For every line in the data below, check for the word "polarization", then state how many lines have it. Answer with the number only.

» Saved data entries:
-=-=-

Simulation summary

r2SCAN gives Hf2RuZn (#123) a ρ(300 K) of 24.9 micro-ohm cm.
PBE+D3(BJ) predicts that In2Ga3AlSb6 (P3m1) has a formation energy from the elements of -0.07 eV/atom.

rSCAN gives PdZnAl (F$\bar{4}$3m, cubic) a formation energy from the elements of -0.43 eV/atom.

DFT-PBE gives NbCoAs (Pnma) a formation energy from the elements of -0.52 eV/atom.

vdW-DF-C09 gives SnGeBi$_{4}$S$_{8}$ (C2/m, monoclinic) a formation energy from the elements of -0.63 eV/atom.

DFT (LDA) gives K$_{2}$TeCl$_{3}$Br$_{3}$ (R3m, rhombohedral) (remark: doubtful: it includes the strain energy of another functional's geometry) a formation energy from the elements of -1.35 eV/atom.

DFT (LDA) gives Pt4S3Se3Te2 (Pm) (remark: doubtful: it includes the strain energy of another functional's geometry) a formation energy from the elements of -0.43 eV/atom.

PET-OMAD-S (machine-learned potential) gives AuInSn$_{2}$ (P$\bar{3}$m1, trigonal) a formation energy from the elements of -0.08 eV/atom.

DFT-PBE gives TiGe2 (I4/mmm) a formation energy from the elements of -0.25 eV/atom.

DFT-r2SCAN predicts that BiRuFe$_{2}$O$_{6}$ (R3, rhombohedral) (remark: doubtful: it includes the strain energy of another functional's geometry) has a formation energy from the elements of -1.29 eV/atom.

PET-OMat-S+D3(BJ) (machine-learned potential) predicts that rock-salt silver bromide (Fm$\bar{3}$m, cubic) has a formation energy from the elements of -0.49 eV/atom. Experimentally, it has a formation enthalpy of -100.4 kJ/mol (bromargyrite, 298 K).

DFT-PBE gives perovskite barium stannate (started as Pm-3m) (remark: doubtful: it includes the strain energy of another functional's geometry) a formation energy from the elements of -2.11 eV/atom.

PBEsol+SOC gives TiMoN$_{2}$ (P$\bar{3}$m1, trigonal) a formation energy from the elements of -1.20 eV/atom.

DFT-PBE gives Sn$_{3}$Ge$_{3}$Si$_{4}$ (Imm2, orthorhombic) a formation energy from the elements of 0.12 eV/atom.

DFT-PBE gives Al2MoO6 (P42/mnm) a formation energy from the elements of -2.46 eV/atom.

DFT-PBEsol predicts that tetragonal BaFe2As2 (I4/mmm) (remark: doubtful: it includes the strain energy of another functional's geometry) has a formation energy from the elements of -0.58 eV/atom.

PBE+D3(BJ) predicts that Mo2Nb2S7Se (P3m1) has a formation energy from the elements of -1.04 eV/atom.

Computed values

formula & symmetry & system & functional & remark & γ$_{surf}$ [J/m²] \\
\hline
GeSiSe$_{4}$ & #82 & (110) slab & DFT-r2SCAN & - & 0.40 \\
AgIn2AsS2 & Cc & (010) surface & r2SCAN+rVV10 & - & 0.61 \\
Tm$_{3}$Mg$_{2}$Al & #123 & (103) slab & DFT-r2SCAN & - & 1.12 \\
Bi$_{8}$Al$_{7}$Cr(BO$_{3}$)$_{16}$ & #1 & (100) slab & DFT-r2SCAN & - & 0.98 \\
Sc$_{3}$MgC & #221 & (310) slab & DFT-r2SCAN & - & 1.49 \\
L-SbOF & - & (101) slab & r2SCAN+rVV10 & - & 0.21 \\
Ta$_{3}$Pd & #223 & (100) slab & DFT-r2SCAN & - & 2.78 \\
Ti6AuSn & Pm-3 & (100) surface & DFT-r2SCAN & - & 1.84 \\
NiRhP & #129 & (101) slab, without spin polarization & DFT-r2SCAN & - & 1.81 \\
Er3Pd8Sb4 & Fm-3m & (110) surface & DFT-r2SCAN & - & 1.13 \\
SmNbN2 & Pnma & (111) surface & DFT-r2SCAN & - & 1.61 \\
Sc$_{3}$Ge$_{2}$ & #127 & (210) slab & DFT-r2SCAN & - & 1.47 \\
Sr$_{3}$Al$_{2}$O$_{6}$ & #148 & (3$\bar{1}$$\bar{2}$1) slab & r2SCAN+rVV10 & may be polar & 1.35 \\
V$_{2}$Mo$_{2}$O$_{11}$ & #11 & (10$\bar{1}$) slab & r2SCAN+U & - & 0.20 \\
Ca$_{4}$In$_{2}$O & #141 & (001) slab & r2SCAN+rVV10 & - & 0.82 \\
Co2SbTe & P-6m2 & (11-23) surface & r2SCAN+rVV10 & - & 1.01 \\
KMg2Au3 & Cmcm & (100) surface & DFT-r2SCAN & - & 0.63 \\
Ba$_{3}$MgRu$_{2}$O$_{9}$ & #194 & (11$\bar{2}$0) slab & DFT-r2SCAN & - & 1.10 \\
Tl$_{2}$CdSiTe$_{4}$ & #121 & (310) slab & r2SCAN+rVV10 & - & 0.37 \\
anti-Th3P4-type Y$_{4}$Sb$_{3}$ & - & (100) slab & DFT-r2SCAN & - & 0.93 \\
orthorhombic Gd$_{2}$TiO$_{5}$ & - & (210) slab & DFT-r2SCAN & - & 0.87 \\
MnNi$_{14}$Al & #123 & (201) slab & DFT-r2SCAN & - & 2.32 \\
MgAgAl & #38 & (120) slab & DFT-r2SCAN & - & 1.02 \\
LaNiIn & #189 & (11$\bar{2}$1) slab, without spin polarization & DFT-r2SCAN & - & 0.97 \\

Calculations on MgGe<sub>3</sub>O<sub>4</sub> in #38 with rev-vdW-DF2 yield a density of 4.338 g/cm³, an average distance from each atom to its closest neighbor of 1.991 Å, a unit-cell edge length a of 3.988 Å, a unit-cell parameter b of 6.735 Å, a cell parameter along the c axis of 8.728 Å and an average distance from the Ge site to its 4 nearest neighbors of 2.081 Å.
With PBEsol, we obtain for ZrSi in F-43m a density of 3.642 g/cm³, an average distance from each atom to its closest neighbor of 2.604 Å, a unit-cell edge length a of 6.015 Å and a shortest Zr nearest-neighbor distance of 2.604 Å. Experiment gives ZrSi (phase not stated) a density of 5.56 g/cm³ (X-ray).
With PBE, we obtain for zinc-blende CdS in F-43m a density of 4.609 g/cm³, an average distance from each atom to its closest neighbor of 2.566 Å, a unit-cell edge length a of 5.927 Å and an average distance from the Cd site to its 4 nearest neighbors of 2.566 Å. As measured, it has a density of 4.83 g/cm³ (cubic, 298 K) and a = 5.82 Å (cubic, X-ray diffraction).
With PBEsol, we obtain for indium aluminum gallium nitride (In<sub>2</sub>Al<sub>2</sub>GaN<sub>5</sub>) in #5 a density of 5.662 g/cm³, an average distance from each atom to its closest neighbor of 1.951 Å, a unit-cell edge length a of 10.29 Å, a unit-cell parameter b of 4.647 Å, a cell parameter along the c axis of 7.290 Å and a conventional unit-cell parameter β of 134.6 deg.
KB3O5 [P21/c]
functional: HSE06+D3
volume: 11.8 Å³ per atom

hexagonal NbB$_{2}$
functional: SCAN
volume: 9.2 Å³ per atom

Zn$_{2}$In$_{2}$S$_{5}$ [R3m, rhombohedral]
functional: GGA-PBE
volume: 22.9 Å³ per atom
measured: volume = 22.00 Å³/atom (diffraction)

double perovskite Ba$_{2}$YTaO$_{6}$ [Fm$\bar{3}$m, cubic]
functional: BLYP
volume: 15.9 Å³ per atom

PtHg2 [P4/mmm]
functional: BEEF-vdW
volume: 24.1 Å³ per atom
measured: volume = 21.33 Å³/atom (diffraction)

Na$_{2}$CdSnS$_{4}$ [C2, monoclinic]
functional: OFR2
volume: 26.0 Å³ per atom

Na$_{2}$MnGe$_{2}$Se$_{6}$ [I4/mcm, tetragonal]
functional: RPBE
volume: 30.1 Å³ per atom
measured: volume = 26.19 Å³/atom (153 K, diffraction)

α-CsCl [Pm$\bar{3}$m, cubic]
functional: revTPSS
volume: 35.7 Å³ per atom
measured: volume = 34.84 Å³/atom (diffraction)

-=-=-

» Response:
2